Did it work? No! Because for some ridiculous reason I can’t bring myself to be mean to someone like that! If someone talks to me, I can’t tell them to go to hell, because some stupid sense of decency or something that is ingrained in my brain says that I shouldn’t do it. So I’m totally and absolutely disgusted with myself, because not only was I not mean to her, I was polite and friendly! Argh! I couldn’t do it! She spoke to me, and my brain somehow overpowered my feelings of hatred and I responded as if I didn’t want to kick her in the head, which is not the case.


It’s always been like this for me. No matter how badly anyone has ever treated me, I can’t bring myself to be just as horrible back. It sucks. In high school there was a girl who was so completely and utterly cruel to me that I can’t even imagine what was going on in her head. I had so many opportunities to just give it right back to her, but I couldn’t. And if I ever did, even a little bit, the guilt would eat away at me. I think there’s something wrong with my conscience.

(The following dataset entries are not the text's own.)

First-principles data

[PBE+D3(BJ)] WReS₂Se₂ in #156: cell volume per atom = 18.3 Å³ per atom
[DFT-PBEsol] Ru2RhNi in Pmmm: cell volume per atom = 12.7 Å³ per atom
[DFT-PBE] Mo3Fe3AlGe in Pm, +2.4% biaxial strain in the (010) plane: cell volume per atom = 14.4 Å³ per atom
[DFT-PBEsol] zinc-blende ZnSe in F-43m, +2.4% uniaxial strain along [110]: cell volume per atom = 22.6 Å³ per atom [experiment: unstrained ZnSe (F-43m): volume = 22.55 Å³/atom (diffraction)]
[DFT-PBE] LiHgSn in P63/mmc: cell volume per atom = 23.4 Å³ per atom
[PBE+D3(BJ)] Hf₃ZrS₆Se₂ in #8, -2.4% biaxial strain in the (100) plane: cell volume per atom = 21.4 Å³ per atom
[PET-OMat-S (machine-learned potential)] BiAlO₃ in #160, at 2.5 GPa: cell volume per atom = 11.3 Å³ per atom
[revPBE] AgIn in #12: cell volume per atom = 22.4 Å³ per atom
[PET-OMAD-S (machine-learned potential)] Ga₅P₂As₂Sb in #119: cell volume per atom = 22.7 Å³ per atom
[DFT-PBEsol] PtPd₃GeSi₃ in #6: cell volume per atom = 15.0 Å³ per atom
[DFT-PBE] Pb₂HfZrO₆ in #123: cell volume per atom = 14.5 Å³ per atom
[rSCAN] HfTaN₂ in #187, at 8 GPa: cell volume per atom = 10.7 Å³ per atom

* AuTiF6 [C2/m]: r2SCAN+U+rVV10 average Bader volume of Au 18.8 Å3, average Bader volume of Ti 6.5 Å3, average Bader volume of F 13.8 Å3
* Gd2VO4(AsO4) [I-4m2]: r2SCAN meta-GGA average Bader volume of Gd 13.9 Å3, average Bader volume of V 7.5 Å3, average Bader volume of As 7.7 Å3, average Bader volume of O 15.1 Å3
* CdGaICl4 [C2/m]: r2SCAN+rVV10 average Bader volume of Cd 19.4 Å3, average Bader volume of Ga 10.8 Å3, average Bader volume of I 44.3 Å3, average Bader volume of Cl 31.4 Å3
* dizirconium silicide (Zr2Si) [Pnma]: r2SCAN meta-GGA average Bader volume of Zr 17.2 Å3, average Bader volume of Si 25.2 Å3
* Fe3Rh5 [Cmmm]: r2SCAN meta-GGA average Bader volume of Fe 10.1 Å3, average Bader volume of Rh 15.6 Å3
* C18H8N2 [P2_1/c]: r2SCAN+rVV10 average Bader volume of C 11.8 Å3, average Bader volume of H 6.4 Å3, average Bader volume of N 16.3 Å3
* Ba6Re2ON6 [R-3]: r2SCAN meta-GGA average Bader volume of Ba 26.6 Å3, average Bader volume of Re 22.4 Å3, average Bader volume of O 15.9 Å3, average Bader volume of N 17.6 Å3
* Ir2MnAl [P4/mmm]: r2SCAN meta-GGA average Bader volume of Ir 20.6 Å3, average Bader volume of Mn 9.4 Å3, average Bader volume of Al 4.2 Å3
* Ba5Re3O15F [P6_3cm]: r2SCAN meta-GGA average Bader volume of Ba 23.9 Å3, average Bader volume of Re 10.5 Å3, average Bader volume of O 15.1 Å3, average Bader volume of F 21.7 Å3
* Fr2PtH6 [Fm-3m]: r2SCAN meta-GGA average Bader volume of Fr 44.8 Å3, average Bader volume of Pt 21.1 Å3, average Bader volume of H 10.7 Å3
* Sr2YAu2 [P4/mbm]: r2SCAN meta-GGA average Bader volume of Sr 20.7 Å3, average Bader volume of Y 29.7 Å3, average Bader volume of Au 38.9 Å3
* HoPdIn [P-62m]: r2SCAN meta-GGA average Bader volume of Ho 16.8 Å3, average Bader volume of Pd 24.3 Å3, average Bader volume of In 23.0 Å3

Computed values

Ce4PaO10 [No. 139] / DFT (r2SCAN) / worst-axis ρ0λ 471 ×10⁻¹⁶ Ω m² / charge-current spin polarization Pj 100 %
Ca3Au3Ga [No. 12] / DFT (r2SCAN) / worst-axis ρ0λ 38.9 ×10⁻¹⁶ Ω m²
ScHf2Si2 [No. 127] / DFT (r2SCAN) / worst-axis ρ0λ 21.3 ×10⁻¹⁶ Ω m² / charge-current spin polarization Pj 19 %
SrMg2Ir [No. 63] / DFT (r2SCAN) / worst-axis ρ0λ 20.9 ×10⁻¹⁶ Ω m²
Sr2PdAgIn4 [No. 38] / DFT (r2SCAN) / worst-axis ρ0λ 21.9 ×10⁻¹⁶ Ω m²
Ti8C4O3 [No. 12] / DFT (r2SCAN) / worst-axis ρ0λ 23.6 ×10⁻¹⁶ Ω m²
BaCuBiAs [No. 129] / r2SCAN+rVV10 / worst-axis ρ0λ 420 ×10⁻¹⁶ Ω m²
Ti3FeCo2 [No. 123] / DFT (r2SCAN) / worst-axis ρ0λ 13.1 ×10⁻¹⁶ Ω m² / charge-current spin polarization Pj 60 %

Formula & Space group & Functional & Volume [Å³ per atom] & expt. \\
\hline
hafnium tin oxide (HfSnO$_4$) & P2/c, monoclinic & r2SCAN+U & 12.1 & - \\
V2GeC & P63/mmc & r²SCAN & 11.7 & - \\
La3Ga3Al & Imm2 & r2SCAN+rVV10 & 26.3 & - \\
lithium vanadium chloride (LiVCl$_4$) & C2/m, monoclinic & r2SCAN+rVV10 & 20.7 & - \\
radium calcium oxide (RaCa$_2$O$_3$) & P$\bar{3}$m1, trigonal & r²SCAN & 16.6 & - \\
yttrium copper silicide (YCuSi) & P6$_3$/mmc, hexagonal & GGA-PBEsol & 18.0 & volume 18.49 Å³/atom (diffraction) \\
calcium copper sulfide (CaCu$_2$S$_2$) & P$\bar{3}$m1, trigonal & r2SCAN+rVV10 & 16.9 & - \\
L10 MnIr & P4/mmm & r²SCAN & 13.6 & volume 13.53 Å³/atom (diffraction) \\
AlSiCN & Pmn2$_1$, orthorhombic & HSE & 10.3 & - \\
ZnFe$_2$Sb$_2$O$_8$(OH)$_2$ & P2$_1$/c, monoclinic & r2SCAN+U & 12.0 & - \\
SrNi$_2$Sn$_2$ intermetallic & P4/nmm, tetragonal & r2SCAN+rVV10 & 20.4 & - \\
tantalum niobium selenide (Ta$_3$NbSe$_2$) & P4mm, tetragonal & r2SCAN+rVV10 & 18.9 & - \\
calcium platinum oxide (Ca$_2$PtO$_4$) & I4/mmm, tetragonal & r²SCAN & 12.9 & - \\
magnesium aluminum oxide (MgAl$_6$O$_{10}$) & Cm, monoclinic & r2SCAN0 & 9.1 & - \\
RhSbTe & P2$_1$3, cubic & r²SCAN & 22.3 & - \\
AlPO$_4$ (aluminum orthophosphate) & I$\bar{4}$, tetragonal & r2SCAN+rVV10 & 14.8 & volume 12.94 Å³/atom (diffraction) \\
IrAu7 & Fm-3m & r²SCAN & 17.0 & - \\
Sr2RuN2 & I4/mmm & r²SCAN & 19.2 & - \\
Fe$_5$Co intermetallic & P4/mmm, tetragonal & r²SCAN & 11.6 & - \\
Ti4SnSe8 & R-3m & r2SCAN+rVV10 & 23.9 & - \\
SrIn$_2$S$_4$ (strontium indium sulfide) & Fddd, orthorhombic & r2SCANh & 26.2 & volume 25.66 Å³/atom (diffraction) \\
PtSi (platinum silicide) & P2$_1$2$_1$2$_1$, orthorhombic & LDA & 14.7 & PtSi (Pnma): volume 14.95 Å³/atom (diffraction) \\
barium copper germanide (BaCuGe) & P$\bar{6}$m2, hexagonal & r²SCAN & 26.0 & - \\
Y$_4$Sb$_3$Te & Pmmm, orthorhombic & GGA-PBEsol & 28.5 & - \\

Within PET-OMat-S (machine-learned potential), Al₃AsSb₂ (P3m1, No. 156) is found to have a K0 of 53 GPa.

Nb₂S₂TeSe (R3m, No. 160) (2 + 2 superlattice) was studied in rev-vdW-DF2, where its density of electronic states g(E) within roughly 0.4 eV on either side of the Fermi level equals 0.749 states/eV per atom.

It’s way too aware and in control of my actions.

It’s not like this girl doesn’t deserve it. She’s absolutely got it coming to her, so why can’t I tell her how I feel without feeling guilty about it? I’m so disappointed in myself.

4 comments:

Carrie said...

I know what you mean. I can't be mean to someone either unless they are being mean to me right in that moment. Just means we are the bigger people, right? Or something.

torrygirl said...

I like to think it means something along those lines. It would still be nice to be able to tell her what a horrible person she is without me feeling like the horrible one though.

said...

Ya know, I bet if she was someone you saw more often, such as someone you work with, your patience would eventually run thin enough that you'd cut-loose on her. At least that's what happened with me and a guy I work with who constantly has to tell me about these stupid inventions he's thought up. Sadly, it's backfired on me because even though I tell him how useless his inventions would be, he now respects my brutally honest opinion and bothers me even more.

torrygirl said...

Oh I used to work with someone like that, but with her it was constantly talking about her car club. I could never bring myself to tell her to shut up though.

I think if I worked with this girl I would have punched her back in the beginning when I was good and angry and not thinking straight. I think I need to not overthink it.